My story shoes the correlation between the spread of PH readings per site per month. I decided a boxplot would show spread best due to the quartile split with the extreme points shown individually and more specifically. I think it shows the difference in spread for both forest and rural locations fairly nicely, without having so many datapoints it’s impossible to read. I also made sure to compare both the altitude and location type/landuse as I figure that limits the variation due to other potential underlying factors. I opted to not use any mean summaries of the values as it gives a much more accurate show that even with the extreme values still able to appear, the spreads are considerably different for the center.
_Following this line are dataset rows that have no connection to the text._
Calculated properties

compound  system  theory  remark  result
atomic H adsorbed on Ru(0001) precovered with 1.3 chd per nm²  1.59 nm² cell, chd: 1,3-cyclohexadiene  rev-vdW-DF2  the search may have missed a lower arrangement of the layer  q$_{ads}$ (Bader) -0.28 e; ΔΦ$_{ads}$ -0.04 eV; largest harmonic frequency of the adsorbed species 1092 cm⁻¹
SiMe3(NMe2) adsorbed on bare θ-TaN(0001), ending in Ta  molecularly adsorbed at 1.12 per nm²  r2SCAN+rVV10  the surface is metastable, as it has a lower form; at best metastable, as a reacted form is lower in r2SCAN+rVV10  adsorbate net charge from Bader analysis -0.20 e; change in work function on adsorption (ΔΦ) -1.84 eV
CH on O/Mo(110) at an O precoverage of 10.7 atoms/nm²  cell cross-section 1.12 nm^2  rev-vdW-DF2  the layer has a lower arrangement that the search missed  q$_{ads}$ (Bader) -0.93 e; ΔΦ$_{ads}$ 0.04 eV; largest harmonic frequency of the adsorbed species 2908 cm⁻¹
Ti(OiPr)4 adsorbed on bare monoclinic HfO2(-111)  coverage 0.57 per nm², intact  r2SCAN+rVV10  -  adsorbate net charge from Bader analysis -0.03 e; vacuum level shift upon adsorption -1.33 eV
Calculated properties

Measurements on PbSe0.5Te0.5 (alloy, Fm-3m) find a band gap of 0.3 eV (300 K, optical gap).
Q: What does HISS give for monoclinic Pb2SeTe (C2/m, No. 12)?
A: The computed VBM–CBM gap is 1.09 eV.

Q: What does r2SCAN+D4 give for the neutral In vacancy in tetragonal InZnAu4Sr (I-4m2, No. 119) (28-atom cell, chemical potentials of the pure elements)?
A: The energy of formation is 1.06 eV.

Q: What does DFT-PBEsol give for a (11-20)-oriented surface of trigonal Ru2SrO6 (P-31m, No. 162) (7.9 Å thick film)?
A: The surface formation energy is 0.92 J/m^2.

Q: What does PBEsol+DMFT give for substitutional S on the N site in trigonal NbTaN2 (P-3m1, No. 164) (25% S doping)?
A: The maximum dynamically screened moment of a d shell in the paramagnetic state is 0.101 μ_B and the max. instantaneous d moment is 1.641 μ_B.

Task: estimate the AM05 result for a (0 0 1)-oriented surface of monoclinic wolframite-type copper tungstate (7.5 Å thick film) (remark: not the ground state; doubtful).
Answer: work function φ 7.35 eV

Q: What does DFT-HSE06 give for a (1 0 1)-oriented surface of tetragonal TiMg (P4/nmm, No. 129) (16.4 Å thick film)?
A: The density of electronic states g(E) within roughly 0.2 eV on either side of the Fermi level is 0.369 states/eV per atom.

Q: What does r2SCAN+D3(BJ)-ATM give for a (1 1 0)-oriented surface of tetragonal AgZr2Hf (P4/mmm, No. 123) (11.1 Å thick film) (remark: doubtful)?
A: The density of electronic states g(E) within roughly 0.2 eV on either side of the Fermi level is 1.177 states/eV per atom.

Task: estimate the r2SCAN+D3(BJ)-ATM result for a (1 0 0)-oriented surface of tetragonal NbTi2CN2 (I4mm, No. 107) (4.6 Å thick film).
Answer: work function φ 3.48 eV

Q: What does rev-vdW-DF2 give for a neutral Ti vacancy (next to 2 C and 4 N) in HfTi3C2N2 (Pmmm) (32-atom cell)?
A: The density of electronic states g(E) within roughly 0.4 eV on either side of the Fermi level is 0.251 states/eV per atom.

Task: estimate the DFT (LDA) result for the (100) surface of HfGaAl (P4/nmm) (5.8 Å film).
Answer: surface formation energy 1.95 J/m^2

Q: What does DFT-HSE06 give for Ga substituting for Sn in Be2Sn2P3As (C2) (1 in 8)?
A: The computed width of the largest electronic gap close to EF is 1.392 eV and the computed HOMO-LUMO energy gap ΔEHL is 0.000 eV.

Task: estimate the r2SCAN0 result for a neutral S vacancy (site 5 of 6) in Hg2Zn5S6Te (R3m) (42-atom cell).
Answer: computed width of the largest electronic gap close to EF 1.389 eV and computed HOMO-LUMO energy gap ΔEHL 1.389 eV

It also shows that there are significant amount of values much much lower than the average in lowland, while the measurements in upland are not as varied.
library(tidyverse)
library(lubridate)
lawa <- read_csv("http://www.massey.ac.nz/~jcmarsha/161122/LAWA/lawa94.csv")
lawaClean <- lawa %>%
filter(SWQLanduse != "NA", PH != "NA") %>%
group_by(SiteID, Month = month(Date, label=TRUE), SWQLanduse, SWQAltitude) %>%
summarize(PH)
lawaClean %>%
ggplot(mapping=aes(x=Month, y=PH, colour=SWQLanduse)) +
scale_colour_manual(values = c(Forest = "#12802f", Rural = "#5edce0")) +
geom_boxplot() +
facet_wrap(vars(SWQAltitude)) +
theme_gray()+
theme(legend.position = "bottom", legend.direction="horizontal") +
labs(y="PH Level", x="Month", colour="Location type:", caption = "Data from lawa.org.nz",
title="Higher altitude water is more consistent and basic", subtitle="In terms of PH by month")